Monday, December 16, 2013

Low Tide Bonanza

It was low tide on Sarasota Bay early this morning, producing broad mudflats and vast shallows near our condo.  Large mixed flocks of waders scoured those feeding grounds, including great blue, tricolored and little blue herons, great, snowy and reddish egrets, roseate spoonbills and wood storks.  Flotillas of American white pelicans fed in unison, belted kingfishers chattered above the shallows and green herons, black-crowned and yellow-crowned night herons hunted beneath the mangrove borders.

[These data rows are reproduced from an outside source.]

Calculated properties

## tetragonal Al<sub>3</sub>Au<sub>4</sub>La<sub>2</sub>Sn [P-4m2, No. 115]
r²SCAN results
permittivity at 633 nm (ε1): -2.5
permittivity at 633 nm (ε2): 21

## Mg3RhZn8 [R3m]
r²SCAN results
permittivity at 633 nm (ε1): -8.9
permittivity at 633 nm (ε2): 40

## cubic Ca<sub>3</sub>NiSr [Pm-3m, No. 221]
r²SCAN results
permittivity at 633 nm (ε1): -6.7
permittivity at 633 nm (ε2): 9.0

## trigonal Au<sub>2</sub>Ga<sub>2</sub>LaY [P-3m1, No. 164]
r²SCAN results
permittivity at 633 nm (ε1): -1.7
permittivity at 633 nm (ε2): 16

Computed values

[r2SCAN+rVV10] trigonal TlZrTe₂ (P-3m1, no. 164): average volume per atom = 30.3 A^3/atom
[HSE06 hybrid DFT] triclinic Ca₂MoO₅ (P1, no. 1): average volume per atom = 14.4 A^3/atom
[r2SCAN+rVV10] orthorhombic TaPtTe₅ (Cmcm, no. 63): average volume per atom = 28.2 A^3/atom
[r2SCAN meta-GGA] Y4Sb3 (I-43d): average volume per atom = 28.1 A^3/atom; vs observed: volume = 26.47 Å³/atom (diffraction)
[HSE06 hybrid DFT] orthorhombic Bi₂ZrO₅ (Pnma, no. 62): average volume per atom = 13.3 A^3/atom
[r2SCAN+rVV10] triclinic Ag₄Hg₃Sn₂Se₉ (P1, no. 1): average volume per atom = 26.9 A^3/atom
[r2SCAN+rVV10] cubic AgIn₃₁P₃₂ (P-43m, no. 215): average volume per atom = 25.4 A^3/atom
[r2SCAN meta-GGA] monoclinic LiZnBO₃ (Cc, no. 9): average volume per atom = 9.8 A^3/atom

Double-crested cormorants and red-breasted mergansers, which usually dive for their meals, merely stuck their heads beneath the surface to grab their prey.  Larger fish had been forced into the boat channel, improving the success of dolphins, ospreys, bald eagles and brown pelicans that hunt those deeper waters.  Attracted by this feeding frenzy, laughing gulls arrived to steal what they could while royal and least terns dove to catch their own fingerlings.  Finally, shorebirds and raccoons perused the mudflats, feasting on a host of mollusks, crustaceans and other marine invertebrates.

Low tide provides a feeding bonanza for a wide variety of species and a viewing bonanza for those of us who enjoy watching the spectacle.  Over an hour or two, one can stroll along the shore, observing most of the water birds that inhabit the region.  And, if you miss the show, it will play out again in about twelve hours!